§ **Parts of the exercise**
A. According to the cricket article, what were the workmen at The Oval installing in the eaves of the great new arch?
B. List everything that the cricket article says witnessed Surrey's opening Championship fixture against Sussex.

Let the phoney war begin

England still remain some way short of matching Australia

Andrew Miller
Andrew Miller
27-Apr-2005


Glenn McGrath: back at his best, worryingly for England © Getty Images
A fortnight ago at The Oval, Surrey's opening Championship fixture against Sussex was witnessed by a smattering of hardcore fans, a lost fox on the gas-holder, and a legion of strange dangling legs hanging from the roof of the spanking new and nearly completed OCS Stand. On closer inspection, these turned out to be the bottom halves of several workmen, all of whom were up to their torsos in an extremely important task - installing anti-pigeon spikes in the eaves of The Oval's great new arch.
If only England's cricketers could be afforded similar protection this summer, preferably halfway down the bowlers' run-ups, ready for when Glenn McGrath comes thundering to the crease. Because if there is one sight that is certain to stir those familiar old uncertainties ahead of this summer's eagerly awaited Ashes contest, it is the sight of old Pigeon himself, flapping all before him as if he has never been away.

§ **Source data**
By those neighbours, the Sm polyhedra share corners and edges with one another and form sheets; no two Mg share an anion; the Sc polyhedra share corners with one another and form isolated groups and chains; the In polyhedra share corners with one another and form isolated groups and chains. All the bonds between cations and anions together form a three-dimensional network.

F2-67, relaxed in DFT, seen along a (left) and along b (right), with its conventional cell outlined. Polyhedra are drawn round Sm, Mg, Sc and In.

Volume 13.50 Å³/atom. Energy +10.6 meV/atom above DFT's lowest, where the learned potential had +2.3 above its own lowest of these.
On the final k-mesh, 4×4×2, the largest force is 0.031 eV/Å.
The gap is 6.05 eV, and the smallest direct one 6.06 eV.
The valence top lies at k = (0.500, 0.000, 0.500) in the calculated cell's axes, and is 99% F p. Its inverse masses along x, y and z are 0.03, 0.09 and 0.02 per electron mass.
The conduction bottom lies at k = (0.000, 0.000, 0.000) in the calculated cell's axes, and is 68% In s, 16% F p and 12% F s. Its inverse masses along x, y and z are 1.46, 1.30 and 0.26 per electron mass.
The relaxation and the bands in r²SCAN+rVV10 took 24558 s on 16 CPU cores (AMD EPYC).
The density of states per eV and atom, smeared by 0.1 eV, against the energy in eV from the valence top. An orbital's share counts only what lies in the atoms' spheres. Energies with no states are left out. Columns: total, Sm d, Sc d, F p, In s.
-5.0: 0.04 0.00 0.00 0.02 0.01
-4.8: 0.11 0.00 0.00 0.06 0.03
-4.6: 0.17 0.00 0.00 0.10 0.04
-4.4: 0.15 0.00 0.00 0.09 0.03
-4.2: 0.13 0.00 0.00 0.08 0.02
-4.0: 0.06 0.00 0.00 0.04 0.01
-3.8: 0.14 0.00 0.00 0.09 0.00
-3.6: 0.39 0.01 0.01 0.27 0.00
-3.4: 0.55 0.01 0.01 0.38 0.00
-3.2: 0.69 0.01 0.01 0.48 0.00
-3.0: 0.83 0.01 0.02 0.59 0.00
-2.8: 0.71 0.01 0.01 0.50 0.00
-2.6: 0.73 0.02 0.01 0.52 0.00
-2.4: 1.00 0.02 0.01 0.72 0.00
-2.2: 1.13 0.02 0.01 0.82 0.00
-2.0: 1.09 0.01 0.01 0.80 0.00
-1.8: 1.17 0.01 0.01 0.87 0.00
-1.6: 1.23 0.01 0.01 0.94 0.00
-1.4: 1.42 0.01 0.01 1.11 0.00
-1.2: 1.66 0.01 0.01 1.32 0.00
-1.0: 1.77 0.01 0.00 1.43 0.00
-0.8: 1.67 0.01 0.00 1.37 0.00
-0.6: 1.80 0.01 0.00 1.48 0.00
-0.4: 1.87 0.01 0.00 1.55 0.00
-0.2: 1.06 0.00 0.00 0.89 0.00
0.0: 0.39 0.00 0.00 0.33 0.00
0.2: 0.02 0.00 0.00 0.02 0.00
6.0: 0.01 0.00 0.00 0.00 0.01
6.2: 0.02 0.00 0.00 0.00 0.01
6.4: 0.03 0.00 0.00 0.01 0.02
6.6: 0.06 0.00 0.00 0.01 0.03
6.8: 0.06 0.00 0.01 0.01 0.03
7.0: 0.31 0.00 0.18 0.02 0.04
7.2: 0.42 0.00 0.24 0.04 0.06
7.4: 0.61 0.00 0.39 0.06 0.06
7.6: 0.34 0.00 0.21 0.04 0.04
7.8: 0.36 0.01 0.20 0.04 0.05
8.0: 0.45 0.01 0.28 0.04 0.03
8.2: 0.29 0.01 0.19 0.02 0.01
8.4: 0.32 0.08 0.13 0.03 0.01
8.6: 0.46 0.18 0.11 0.04 0.00
8.8: 0.41 0.21 0.06 0.04 0.00
9.0: 0.39 0.19 0.08 0.03 0.00
9.2: 0.33 0.15 0.08 0.03 0.00
9.4: 0.13 0.02 0.05 0.01 0.00
9.6: 0.28 0.06 0.11 0.02 0.01
9.8: 0.28 0.09 0.07 0.02 0.01
10.0: 0.30 0.10 0.06 0.03 0.00
10.2: 0.33 0.14 0.04 0.03 0.00
10.4: 0.28 0.09 0.01 0.03 0.01
10.6: 0.28 0.08 0.01 0.03 0.01
10.8: 0.24 0.06 0.00 0.03 0.01
11.0: 0.24 0.08 0.00 0.03 0.01
11.2: 0.20 0.06 0.00 0.03 0.00
11.4: 0.24 0.07 0.00 0.03 0.00
11.6: 0.31 0.09 0.00 0.04 0.01
11.8: 0.31 0.09 0.00 0.04 0.01
12.0: 0.33 0.10 0.00 0.04 0.01
12.2: 0.34 0.08 0.00 0.04 0.01
12.4: 0.29 0.06 0.00 0.04 0.01
12.6: 0.28 0.05 0.00 0.04 0.01
12.8: 0.29 0.05 0.00 0.04 0.00
13.0: 0.23 0.04 0.00 0.03 0.00
13.2: 0.26 0.02 0.00 0.03 0.00
13.4: 0.23 0.02 0.00 0.03 0.00
13.6: 0.22 0.01 0.00 0.03 0.00
13.8: 0.20 0.01 0.00 0.02 0.00
14.0: 0.23 0.01 0.00 0.03 0.00

Density of states of F2-67, smeared by 0.1 eV. The gap on the k-mesh is 6.05 eV. The valence top has most weight on F p, and the conduction bottom on In s. No bands along a path were calculated for this cell of 45 atoms.
# Excerpts of the magnetic runs: CsRbTlCoCl6 (part 3 of 3)

These runs are our DFT code's, and start from VASP's structure. Unless another functional is named they are based on r²SCAN, with a Hubbard U where the polymorph has one.

The nominal charges in CsRbTlCoCl6 are Cs +1, Rb +1, Tl +1, Co +3 and Cl -1.


Our DFT code, HSE06, polymorph S465, the lowest order, run in supercell 100/010/002
Crystal: 80 atoms, lattice volume = 2461.303 Å³
Magnetization: 0.0000 μB (360.0000 up, 360.0000 down)
Absolute magnetization: 24.1359 μB (∫|ρ↑−ρ↓|, with the PAW one-centre terms)
E sigma→0 (E₀):  -256102.908637 eV

Our DFT code, HSE06, polymorph S465, a rival (uudu in 100/010/001), run in supercell 100/010/002
Crystal: 80 atoms, lattice volume = 2461.303 Å³
Magnetization: 12.0000 μB (366.0000 up, 354.0000 down)
Absolute magnetization: 24.1572 μB (∫|ρ↑−ρ↓|, with the PAW one-centre terms)
E sigma→0 (E₀):  -256102.905178 eV

That rival above the lowest order, polymorph S465. It is the closest among the orders that fit one supercell with the lowest, kept their moments before the hybrid and differ from it in the fitted pairs' alignments. The hybrid's difference is rounded to a hundredth of a meV
functional  meV a primitive cell
r²SCAN+U    0.963
HSE06       1.730
other orders that lie below that rival in r²SCAN+U and weren't run in HSE06: 10, the nearest within 0.023 meV of the lowest

# A swap for F1-1: ScTl8FeBr12Cl2

Its self-consistent runs, the preliminary ones and those for corrections included. Energies and band edges depend on the cutoff and k-points, and different programs and functionals share no zero. A gap that is reported also takes in k-points off these meshes
| Program | Functional | Cutoff (eV) | Cell | Å³/atom | k-points | Energy (eV) | Band edges on its mesh (eV) | Pressure (GPa) | Largest force (eV/Å) |
| --- | --- | --- | --- | --- | --- | --- | --- | --- | --- |
| Our DFT code | r2scan+rvv10 (spin) | 500 | Tl16Fe2Sc2Br24Cl4 | 31.251 | 6 | −267916.82874 | 3.7998 4.8553 | −0.100 | 0.0304 |
| Our DFT code | r2scan+rvv10 (spin) | 500 | Tl16Fe2Sc2Br24Cl4 | 31.041 | 6 | −267916.84391 | 3.8749 4.9393 | −0.001 | 0.0034 |
| Our DFT code | r2scan+rvv10 (spin) | 500 | Tl16Fe2Sc2Br24Cl4 | 31.041 | 19 | −267916.84384 | 3.8845 4.9394 | −0.001 | 0.0036 |
| Our DFT code | r2scan+rvv10 (spin) | 500 | Tl32Sc4Fe4Br48Cl8 | 31.041 | 3 | −535833.55188 | 3.9182 4.9365 | 0.008 | 0.0068 |
| Our DFT code | r2scan+rvv10 (spin) | 500 | Tl32Sc4Fe4Br48Cl8 | 31.041 | 3 | −535833.55070 | 3.9246 4.9041 | 0.009 | 0.0083 |
| Our DFT code | r2scan+rvv10 (spin) | 500 | Tl32Sc4Fe4Br48Cl8 | 31.041 | 3 | −535833.55353 | 3.9188 4.9268 | 0.009 | 0.0070 |
| Our DFT code | r2scan+rvv10 (spin) | 500 | Tl32Sc4Fe4Br48Cl8 | 31.041 | 3 | −535833.55353 | 3.9187 4.9268 | 0.009 | 0.0070 |
| Our DFT code | r2scan+rvv10 (spin) | 500 | Tl32Sc4Fe4Br48Cl8 | 31.041 | 3 | −535833.55353 | 3.9188 4.9267 | 0.009 | 0.0070 |
| Our DFT code | r2scan+rvv10 (spin) | 500 | Tl32Sc4Fe4Br48Cl8 | 31.041 | 3 | −535833.55036 | 3.9253 4.9240 | 0.011 | 0.0071 |
| Our DFT code | r2scan+rvv10 (spin) | 500 | Fe4Tl32Sc4Br48Cl8 | 31.041 | 3 | −535832.58043 | 3.9995 4.7889 | 0.259 | 0.0158 |
| Our DFT code | r2scan+rvv10 (spin) | 500 | Fe4Tl32Sc4Br48Cl8 | 31.041 | 3 | −535832.58805 | 4.0160 4.7964 | 0.257 | 0.0150 |
| Our DFT code | r2scan+rvv10 (spin) | 500 | Fe4Tl32Sc4Br48Cl8 | 31.041 | 3 | −535832.58805 | 4.0160 4.7965 | 0.257 | 0.0150 |
| Our DFT code | r2scan+rvv10 (spin) | 500 | Tl16Fe2Sc2Br24Cl4 | 31.041 | 5 | −267916.84472 | 3.9189 4.9388 | −0.001 | 0.0036 |
| Our DFT code | r2scan+rvv10 (spin) | 500 | Tl16Fe2Sc2Br24Cl4 | 31.041 | 19 | −267916.84384 | 3.8845 4.9394 |  |  |
| Our DFT code | r2scan+rvv10 (spin) | 500 | Tl16Fe2Sc2Br24Cl4 | 31.041 | 8 | −267916.84374 | 3.9189 4.9394 | −0.001 | 0.0036 |
| Our DFT code | r2scan+rvv10 (spin) | 500 | Tl32Sc4Fe4Br48Cl8 | 31.041 | 4 | −535833.55191 | 3.9188 4.9272 | 0.010 | 0.0066 |
| Our DFT code | r2scan+rvv10 (spin) | 500 | Tl32Sc4Fe4Br48Cl8 | 31.041 | 4 | −535833.54989 | 3.9183 4.9379 | 0.009 | 0.0070 |
| Our DFT code | r2scan+rvv10 (spin) | 500 | Tl32Fe4Sc4Br48Cl8 | 31.041 | 3 | −535833.68817 | 3.9192 4.9387 | 0.002 | 0.0199 |
| Our DFT code | r2scan+rvv10 (spin) | 500 | Tl32Fe4Sc4Br48Cl8 | 31.041 | 4 | −535833.68620 | 3.9193 4.9393 | 0.003 | 0.0198 |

§ **Task solutions**
A. Anti-pigeon spikes.

B. A smattering of hardcore fans; a lost fox on the gas-holder; a legion of strange dangling legs hanging from the roof of the OCS Stand.